There are certain films that become outliers for their cult status, films that can be esoteric as well as universally appealing. If searching for an era, city, or cultural convergence to equal the massive historical clout of the late 1970s and early 1980s New York City, one might have to go back to the Lost Generation of Paris in the 1920s. Those years in NYC are pivotal for a myriad of reasons, not all of them art, but to look at the impact of hip-hop, graffiti, punk, break-dancing, club culture, uptown, and downtown colliding is to recognize that moment in history as a sort of BC versus AD of influential expressions. And if you need a film to help anchor the latter stages of the era, Charlie Ahearn’s independent and inventive Wild Style is your visual vocabulary.

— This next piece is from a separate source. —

has a whole plane of the film shifted sideways by 0.4 Å, so its energy may depend on the slab's size.", "rev-vdW-DF2": 1.47, "RPBE": 1.41, "BEEF-vdW": 1.4, "r²SCAN+rVV10": 1.6}, {"member": "Mo(110)", "rev-vdW-DF2": 2.09, "RPBE": 2.04, "BEEF-vdW": 2.04, "r²SCAN+rVV10": 2.26}, {"member": "Mo(321)", "rev-vdW-DF2": 1.99, "RPBE": 1.9, "BEEF-vdW": 1.91, "r²SCAN+rVV10": 2.07}, {"member": "Mo₃Si(110)", "rev-vdW-DF2": 1.67, "RPBE": 1.65, "BEEF-vdW": 1.66, "r²SCAN+rVV10": 1.75}, {"member": "Nb(110)", "rev-vdW-DF2": 1.72, "RPBE": 1.68, "BEEF-vdW": 1.67, "r²SCAN+rVV10": 1.76}, {"member": "NiAl(110)", "note": "The deep state has a whole plane of the film shifted sideways by 0.3 Å, so its energy may depend on the slab's size. The top before the deep state has a whole plane of the film shifted sideways by 0.3 Å, so its energy may depend on the slab's size.", "rev-vdW-DF2": 0.92, "RPBE": 0.88, "BEEF-vdW": 0.89, "r²SCAN+rVV10": 1.05}, {"member": "NiSi(111)", "note": "The shallow state has one of the film's atoms 1.5 Å off its site, so its energy includes that rearrangement.", "rev-vdW-DF2": 1.15, "RPBE": 1.18, "BEEF-vdW": 1.24, "r²SCAN+rVV10": 1.34}, {"member": "NiSi₂(111)", "note": "The deep state has a whole plane of the film shifted sideways by 0.4 Å, so its energy may depend on the slab's size.", "rev-vdW-DF2": 0.93, "RPBE": 0.91, "BEEF-vdW": 0.94, "r²SCAN+rVV10": 1.13}, {"member": "Pd(100)", "rev-vdW-DF2": 1.29, "RPBE": 1.2, "BEEF-vdW": 1.18, "r²SCAN+rVV10": 1.32}, {"member": "Pd(111)", "rev-vdW-DF2": 1.76, "RPBE": 1.55, "BEEF-vdW": 1.5, "r²SCAN+rVV10": 1.79}, {"member": "PtSi(011)", "note": "The shallow state has one of the film's atoms 1.4 Å off its site, so its energy includes that rearrangement.", "rev-vdW-DF2": 0.93, "RPBE": 0.89, "BEEF-vdW": 0.81, "r²SCAN+rVV10": 0.99}, {"member": "Rh(100)", "rev-vdW-DF2": 1.75, "RPBE": 1.63, "BEEF-vdW": 1.63, "r²SCAN+rVV10": 1.78}, {"member": "Rh(110)", "rev-vdW-DF2": 1.98, "RPBE": 1.86, "BEEF-vdW": 1.86, "r²SCAN+rVV10": 2.0}, {"member": "Rh(111)", "rev-vdW-DF2": 2.6, "RPBE": 2.38, "BEEF-vdW": 2.35, "r²SCAN+rVV10": 2.67}, {"member": "RhAl(110)", "note": "The top before the shallow state may be too high, as another route couldn't be settled in DFT. Its proposed saddle didn't converge.", "rev-vdW-DF2": 1.78, "RPBE": 1.6, "BEEF-vdW": 1.61, "r²SCAN+rVV10": 1.9}, {"member": "Ru(0001)", "rev-vdW-DF2": 2.5, "RPBE": 2.37, "BEEF-vdW": 2.34, "r²SCAN+rVV10": 2.57}, {"member": "Ru(10-10)", "note": "The top before the shallow state may be too high, as another route couldn't be settled in DFT. Its proposed saddle didn't converge.", "rev-vdW-DF2": 2.14, "RPBE": 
7.385, -12.425], [-5.53, 8.255, -12.404], [-4.908, 3.87, -11.197], [1.835, 8.5, -11.12], [-1.132, 9.023, -11.104], [0.946, 2.835, -11.077], [-1.93, 3.474, -11.06], [-3.878, 9.529, -11.04], [-4.357, 6.602, -10.925], [1.375, 5.827, -10.798], [-1.555, 6.226, -10.705], [-2.067, 10.588, -9.667], [-2.003, 1.934, -9.13], [0.004, 5.994, -8.69], [-3.759, 6.091, -8.631], [-4.2, 9.992, -8.563], [0.28, 1.985, -8.475], [-0.214, 10.02, -8.256], [-4.007, 7.999, -7.146], [0.034, 4.031, -7.136], [-3.996, 11.993, -7.11], [-4.019, 4.151, -7.094], [-0.031, 7.891, -7.054], [-6.019, 4.028, -5.654], [2.025, 4.02, -5.674], [2.006, 8.013, -5.672], [-1.985, 4.035, -5.687], [-2.036, 8.008, -5.652], [-2.007, 10.037, -4.256], [-6.022, 6.022, -4.256], [2.007, 6.022, -4.256], [-2.007, 2.007, -4.256], [-2.007, 6.022, -4.256], [0.0, 10.037, -2.844], [-4.015, 6.022, -2.844], [-4.015, 10.037, -2.844], [0.0, 2.007, -2.844], [0.0, 6.022, -2.844], [-4.015, 4.015, -1.422], [-4.015, 8.029, -1.422], [0.0, 0.0, -1.422], [0.0, 4.015, -1.422], [0.0, 8.029, -1.422], [-6.022, 4.015, 0.0], [2.007, 4.015, 0.0], [2.007, 8.029, 0.0], [-2.007, 4.015, 0.0], [-2.007, 8.029, 0.0], [-2.007, 10.037, 1.411], [-6.022, 6.022, 1.411], [2.007, 6.022, 1.411], [-2.007, 2.007, 1.411], [-2.007, 6.022, 1.411], [0.0, 10.037, 2.822], [-4.015, 6.022, 2.822], [-4.015, 10.037, 2.822], [0.0, 2.007, 2.822], [0.0, 6.022, 2.822], [-4.015, 4.015, 4.245], [-4.015, 8.029, 4.245], [0.0, 0.0, 4.245], [0.0, 4.015, 4.245], [0.0, 8.029, 4.245], [-6.038, 4.036, 5.671], [2.016, 4.022, 5.687], [2.001, 7.982, 5.69], [-1.998, 3.989, 5.663], [-2.001, 8.055, 5.654], [-2.006, 6.034, 7.018], [-2.018, 10.057, 7.076], [-2.043, 1.964, 7.07], [-6.071, 6.039, 7.108], [2.016, 5.993, 7.163], [-3.997, 6.051, 8.422], [-4.042, 2.126, 8.477], [-0.069, 5.887, 8.497], [-0.054, 1.914, 8.542], [-3.946, 10.107, 8.615], [0.244, 8.017, 9.62], [-4.109, 8.005, 9.936], [-7.125, 4.019, 10.029], [-3.839, 4.137, 10.011], [-0.686, 3.982, 10.063], [2.569, 7.953, 10.41], [-6.456, 6.274, 10.986], [-2.103, 10.399, 11.809], [-0.655, 8.456, 11.932], [-2.367, 4.233, 12.015], [-2.423, 6.74, 12.016], [-2.517, 1.776, 12.17], [-4.528, 10.351, 12.246], [-5.231, 4.594, 12.22], [-4.774, 7.489, 12.264], [0.949, 6.405, 12.362], [0.43, 3.925, 12.348], [-0.064, 1.055, 12.417], [-2.924, 8.591, 14.091], [-4.036, 2.837, 14.144], [-3.614, 5.682, 14.224], [-6.379, 6.209, 14.274], [-0.803, 5.352, 14.29], [-2.763, 11.443, 14.301], [2.564, 7.786, 14.346], [2.187, 4.951, 14.331], [-1.208, 2.659, 14.335], [-0.135, 8.035, 14.422], [-4.284, 10.154, 16.18], [-4.698, 7.388, 16.128], [-5.127, 4.549, 16.163], [-1.513, 9.761, 16.17], [0.927, 6.521, 16.297], [0.472, 3.778, 16.189], [0.084, 0.965, 16.235], [-1.946, 6.966, 16.153], [-2.379, 4.161, 16.216], [1.293, 9.398, 16.257], [2.139, 4.91, 18.151], [-6.295, 6.172, 18.109], [-2.726, 11.366, 18.113], [-3.115, 8.546, 18.118], [-0.738, 5.369, 18.134], [-1.09, 2.588, 18.13], [2.519, 7.744, 18.139], [-3.551, 5.784, 18.121], [-3.972, 2.951, 18.11], [-0.346, 8.141, 18.112], [-4.318, 10.17, 20.083], [-4.731, 7.35, 20.117], [-5.133, 4.538, 20.044], [-1.503, 9.767, 20.042], [0.899, 6.564, 20.052], [0.488, 3.751, 20.078], [0.094, 0.954, 20.018], [-1.923, 6.95, 20.078], [-2.346, 4.144, 20.029], [1.295, 9.389, 20.005]]}, "structure_relaxed_in_r2scan": {"lattice_angstrom": [[4.015, 8.029, 0.0], [-8.029, 4.015, 0.0], [-2.369, -3.149, 36.489]], "species": ["Nb", "Nb", "Nb", "Nb", "Nb", "Nb", "Nb", "Nb", "Nb", "Nb", "Rh", "Rh", "Rh", "Rh", "Rh", "Rh", "Rh", "Rh", "Rh", "Rh", "As", "As", "Al", "As", "As", "Al", "Al", "Al", "Al", "Rh", "Al", "As", "As", "As", "As", "As", "Ga", "Ga", "Ga", "Ga", "Ga", "As", "As", "As", "As", "As", "Al", "Al", "Al", "Al", "Al", "As", "As", "As", "As", "As", "Ga", "Ga", "Ga", "Ga", "Ga", "As", "As", "As", "As", "As", "Al", "Al", "Al", "Al", "Al", "As", "As", "As", "As", "As", "Ga", "Ga", "Ga", "Ga", "Ga", "As", "As", "As", "As", "As", "Al", "Al", "Al", "Al", "Al", "As", "As", "As", "As", "As", "Ga", "Ga", "Rh", "Ga", "Ga", "Ga", "As", "As", "Rh", "Rh", "As", "As", "Rh", "Rh", "Rh", "As", "Rh", "Rh", "Nb", "Nb", "Nb", "Nb", "Nb", "Nb", "Nb", "Nb", "Nb", "Nb", "Rh", "Rh", "Rh", "Rh", "Rh", "Rh", "Rh", "Rh", "Rh", "Rh", "Nb", "Nb", "Nb", "Nb", "Nb", "Nb", "Nb", "Nb", "Nb", "Nb", "Rh", "Rh", "Rh", "Rh", "Rh", "Rh", "Rh", "Rh", "Rh", "Rh"], "cartesian_positions_angstrom": [[-4.714, 3.798, -14.599], [1.604, 8.548, -14.58], [-7.596, 4.154, -14.554], [0.853, 3.084, -14.612], [-3.979, 9.307, -14.567], [-1.924, 3.412, -14.532], [-4.366, 6.623, -14.503], [-1.552, 6.189, -14.497], [-1.192, 8.938, -14.461], [1.255, 5.792, -14.48], [-5.987, 5.415, -12.695], [-2.391, 10.625, -12.661], [2.87, 6.974, -12.64], [-0.752, 1.791, -12.636], [-3.521, 2.185, -12.567], [-3.18, 4.974, -12.504], [-2.782, 7.749, -12.458], [-0.34, 4.581, -12.452], [0.062, 7.371, -12.453], [-5.577, 8.216, -12.429], [-4.937, 3.834, -11.219], [1.806, 8.483, -11.138], [-1.169, 8.994, -11.092], [0.887, 2.807, -11.098], [-1.976, 3.476, -11.078], [-3.92, 9.515, -11.009], [-4.388, 6.588, -10.929], [1.305, 5.79, -10.846], [-1.592, 6.215, -10.734], [-2.045, 10.598, -9.625], [-2.011, 1.934, -9.162], [-0.0, 6.002, -8.715], [-3.801, 6.062, -8.633], [-4.139, 9.97, -8.52], [0.264, 2.001, -8.461], [-0.193, 10.021, -8.218], [-4.015, 7.97, -7.135], [0.023, 4.054, -7.142], [-3.98, 11.982, -7.102], [-4.021, 4.14, -7.07], [-0.038, 7.888, -7.066], [-6.022, 4.029, -5.644], [2.011, 4.022, -5.678], [2.01, 8.018, -5.688], [-1.982, 4.037, -5.682], [-2.037, 8.003, -5.656], [-2.007, 10.037, -4.256], [-6.022, 6.022, -4.256], [2.007, 6.022, -4.256], [-2.007, 2.007, -4.256], [-2.007, 6.022, -4.256], [0.0, 10.037, -2.844], [-4.015, 6.022, -2.844], [-4.015, 10.037, -2.844], [0.0, 2.007, -2.844], [0.0, 6.022, -2.844], [-4.015, 4.015, -1.422], [-4.015, 8.029, -1.422], [0.0, 0.0, -1.422], [0.0, 4.015, -1.422], [0.0, 8.029, -1.422], [-6.022, 4.015, 0.0], [2.007, 4.015, 0.0], [2.007, 8.029, 0.0], [-2.007, 4.015, 0.0], [-2.007, 8.029, 0.0], [-2.007, 10.037, 1.411], [-6.022, 6.022, 1.411], [2.007, 6.022, 1.411], [-2.007, 2.007, 1.411], [-2.007, 6.022, 1.411], [0.0, 10.037, 2.822], [-4.015, 6.022, 2.822], [-4.015, 10.037, 2.822], [0.0, 2.007, 2.822], [0.0, 6.022, 2.822], [-4.015, 4.015, 4.245], [-4.015, 8.029, 4.245], [0.0, 0.0, 4.245], [0.0, 4.015, 4.245], [0.0, 8.029, 4.245], [-6.034, 4.027, 5.663], [2.018, 4.028, 5.678], [1.998, 7.975, 5.685], [-1.998, 3.982, 5.657], [-2.004, 8.047, 5.649], [-2.01, 6.023, 7.014], [-2.002, 10.051, 7.074], [-2.023, 1.955, 7.071], [-6.067, 6.036, 7.084], [2.017, 5.988, 7.168], [-4.008, 6.016, 8.421], [-4.026, 2.122, 8.486], [-0.076, 5.911, 8.497], [-0.034, 1.974, 8.531], [-3.932, 10.097, 8.597], [0.219, 8.029, 9.663], [-4.08, 7.989, 9.894], [-7.164, 4.056, 9.958], [-3.836, 4.106, 10.034], [-0.702, 4.021, 10.065], [2.56, 7.954, 10.393], [-6.46, 6.268, 10.988], [-2.102, 10.346, 11.847], [-0.693, 8.329, 12.005], [-2.394, 4.227, 12.066], [-2.473, 6.711, 11.936], [-2.57, 1.743, 12.273], [-4.531, 10.367, 12.238], [-5.281, 4.565, 12.193], [-4.795, 7.498, 12.216], [0.972, 6.363, 12.316], [0.443, 3.924, 12.296], [-0.098, 1.085, 12.364], [-3.019, 8.642, 14.112], [-3.985, 3.071, 14.205], [-3.668, 5.803, 14.197], [-6.378, 6.243, 14.251], [-0.826, 5.491, 14.208], [-2.819, 11.501, 14.28], [2.553, 7.854, 14.322], [2.187, 4.965, 14.302], [-1.112, 2.768, 14.299], [-0.171, 8.262, 14.481], [-4.311, 10.232, 16.151], [-4.707, 7.446, 16.135], [-5.159, 4.64, 16.16], [-1.53, 9.861, 16.124], [0.909, 6.614, 16.169], [0.479, 3.87, 16.168], [0.074, 1.05, 16.217], [-1.938, 7.059, 16.099], [-2.368, 4.268, 16.143], [1.309, 9.493, 16.232], [2.126, 5.022, 18.104], [-6.292, 6.289, 18.1], [-2.717, 11.436, 18.083], [-3.105, 8.617, 18.112], [-0.737, 5.498, 18.12], [-1.116, 2.719, 18.095], [2.497, 7.808, 18.116], [-3.521, 5.871, 18.1], [-3.977, 3.055, 18.098], [-0.352, 8.228, 18.108], [-4.325, 10.271, 20.057], [-4.721, 7.441, 20.076], [-5.127, 4.632, 20.034], [-1.51, 9.871, 20.049], [0.891, 6.652, 20.068], [0.476, 3.835, 20.031], [0.082, 1.044, 19.993], [-1.921, 7.045, 20.102], [-2.338, 4.242, 20.039], [1.293, 9.484, 19.998]]}}, {"contact_face": "(110)", "contact_strains_percent": [4.2, -0.3], "area_angstrom2": 64.5, "formula": "Al16As36Ga16Nb26Rh30", "electron_barrier_eV": 0.62, "hole_barrier_eV": 1.12, "interface_energy_J_per_m2": 0.55, "rough_electron_barriers_at_the_semiconductors_upper_and_lower_faces_from_the_field_in_its_middle_eV": [0.56, 0.69], "k_mesh": [4, 4, 1], "largest_force_eV_per_angstrom": 0.026, "relaxation_settled": true, "thickest_mixed_layer_angstrom": 0.0, "contact_atoms": 56, "contact_atoms_over_3.6_angstrom_from_the_semiconductors": 34, "structure_from_the_learned_potential": {"lattice_angstrom": [[8.029, 0.0, 0.0], [0.0, 8.029, 0.0], [2.007, 1.986, 37.75]], "species": ["Nb", "Nb", "Nb", "Rh", "Rh", "Nb", "Rh", "Rh", "Nb", "Nb", "Nb", "Rh", "Rh", "Rh", "Rh", "Rh", "As", "As", "As", "As", "Al", "Al", "Al", "Al", "As", "As", "As", "As", "Ga", "Ga", "Ga", "Ga", "As", "As", "As", "As", "Al", "Al", "Al", "Al", "As", "As", "As", "As", "Ga", "Ga", "Ga", "Ga", "As", "As", "As", "As", "Al", "Al", "Al", "Al", "As", "As", "As", "As", "Ga", "Ga", "Ga", "Ga", "As", "As", "As", "As", "Al", "Al", "Al", "Al", "As", "As", "As", "As", "Ga", "Ga", "Ga", "Ga", "As", "As", "As", "As", "Rh", "Rh", "Rh", "Rh", "Nb", "Rh", "Nb", "Nb", "Rh", "Rh", "Nb", "Nb", "Rh", "Rh", "Nb", "Nb", "Rh", "Rh", "Rh", "Rh", "Nb", "Nb", "Nb", "Nb", "Rh", "Rh", "Rh", "Rh", "Nb", "Nb", "Nb", "Nb", "Rh", "Rh", "Rh", "Rh", "Nb", "Nb", "Nb", "Nb"], "cartesian_positions_angstrom": [[2.007, 3.988, -15.056], [2.008, 0.025, -15.054], [6.024, 7.839, -14.858], [7.963, 2.008, -14.87], [4.086, 2.007, -14.868], [6.024, 4.206, -14.853], [0.075, 6.022, -14.863], [3.946, 6.021, -14.863], [6.029, 2.009, -13.079], [2.009, 2.012, -13.07], [2.01, 6.024, -13.02], [6.026, 6.026, -12.985], [0.049, 8.017, -12.954], [0.05, 4.02, -12.952], [3.969, 4.019, -12.954], [3.971, 8.013, -12.95], [6.022, 3.998, -11.448], [6.021, 0.027, -11.442], [2.01, 0.011, -11.334], [2.011, 4.015, -11.331], [6.025, 6.026, -10.035], [6.027, 2.015, -9.922], [2.011, 6.029, -9.843], [2.011, 2.013, -9.841], [7.989, 6.028, -8.546], [4.064, 6.027, -8.545], [4.04, 2.013, -8.505], [8.013, 2.013, -8.504], [8.021, 4.032, -7.088], [8.021, 8.024, -7.088], [4.028, 4.031, -7.088], [4.029, 8.025, -7.089], [6.025, -0.001, -5.668], [6.024, 4.018, -5.668], [2.01, -0.004, -5.686], [2.01, 4.02, -5.685], [6.022, 6.022, -4.256], [6.022, 2.007, -4.256], [2.007, 6.022, -4.256], [2.007, 2.007, -4.256], [0.0, 6.022, -2.844], [0.0, 2.007, -2.844], [4.015, 6.022, -2.844], [4.015, 2.007, -2.844], [0.0, 0.0, -1.422], [0.0, 4.015, -1.422], [4.015, 0.0, -1.422], [4.015, 4.015, -1.422], [6.022, 0.0, 0.0], [6.022, 4.015, 0.0], [2.007, 0.0, 0.0], [2.007, 4.015, 0.0], [6.022, 6.022, 1.411], [6.022, 2.007, 1.411], [2.007, 6.022, 1.411], [2.007, 2.007, 1.411], [0.0, 6.022, 2.822], [0.0, 2.007, 2.822], [4.015, 6.022, 2.822], [4.015, 2.007, 2.822], [0.0, 0.0, 4.245], [0.0, 4.015, 4.245], [4.015, 0.0, 4.245], [4.015, 4.015, 4.245], [6.021, -0.004, 5.68], [6.016, 4.011, 5.684], [2.009, -0.004, 5.681], [2.015, 4.01, 5.684], [6.008, 2.001, 7.079], [2.018, 6.02, 7.079], [6.008, 6.019, 7.078], [2.019, 2.0, 7.079], [8.026, 2.004, 8.489], [8.026, 6.004, 8.486], [4.013, 1.967, 8.532], [4.013, 6.047, 8.531], [8.027, 8.018, 9.863], [4.013, 4.008, 9.874], [8.025, 4.005, 9.885], [4.017, 8.022, 10.012], [2.002, 3.997, 11.384], [6.02, 3.998, 11.387], [1.915, 8.01, 11.452], [6.113, 8.013, 11.459], [2.018, 1.992, 12.983], [2.022, 6.001, 12.983], [6.021, 6.002, 12.985], [6.026, 1.993, 12.985], [4.012, -0.005, 13.041], [0.006, 8.01, 13.082], [4.011, 3.996, 13.15], [8.028, 4.006, 13.154], [5.965, 8.012, 14.881], [2.079, 8.011, 14.881], [0.006, 1.827, 14.891], [0.006, 6.166, 14.896], [1.95, 3.996, 14.921], [6.09, 3.996, 14.923], [4.023, 5.989, 15.022], [4.024, 2.004, 15.027], [6.066, 6.001, 16.907], [6.071, 1.993, 16.907], [1.972, 6.001, 16.906], [1.968, 1.992, 16.905], [4.018, 3.995, 16.939], [4.019, 8.009, 16.919], [0.004, 3.997, 16.914], [0.004, 8.008, 16.979], [6.058, 3.995, 18.89], [6.0, 8.01, 18.885], [1.978, 3.995, 18.89], [2.035, 8.01, 18.884], [4.018, 2.012, 18.898], [4.018, 5.976, 18.902], [0.004, 1.988, 18.891], [0.003, 6.0, 18.89], [6.08, 1.994, 20.876], [6.079, 5.994, 20.877], [1.955, 1.993, 20.875], [1.954, 5.995, 20.875], [4.017, 8.009, 20.844], [4.018, 3.992, 20.815], [0.002, 8.007, 20.796], [0.001, 3.995, 20.891]]}, "structure_relaxed_in_r2scan": {"lattice_angstrom": [[8.029, 0.0, 0.0], [0.0, 8.029, 0.0], [2.009, 1.998, 37.714]], "species": ["Nb", "Nb", "Nb", "Rh", "Rh", "Nb", "Rh", "Rh", "Nb", "Nb", "Nb", "Rh", "Rh", "Rh", "Rh", "Rh", "As", "As", "As", "As", "Al", "Al", "Al", "Al", "As", "As", "As", "As", "Ga", "Ga", "Ga", "Ga", "As", "As", "As", "As", "Al", "Al", "Al", "Al", "As", "As", "As", "As", "Ga", "Ga", "Ga", "Ga", "As", "As", "As", "As", "Al", "Al", "Al", "Al", "As", "As", "As", "As", "Ga", "Ga", "Ga", "Ga", "As",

Wild Style was not a documentary,” Ahearn told me over email recently. “It had to tell a story, and it had to be real. In the summer of 1980, trains were the cutting edge of modern art, such as FUTURA’s abstract Break car and FAB 5 FREDDY’s Campbell Soup homage to Andy Warhol. Graffiti writers were talking about wildstyle, a highly personalized lettering meant to be hard to decipher, full of sweeping blades and arrows, and the name ‘Wild Style’ seemed to fit the movie like a glove.”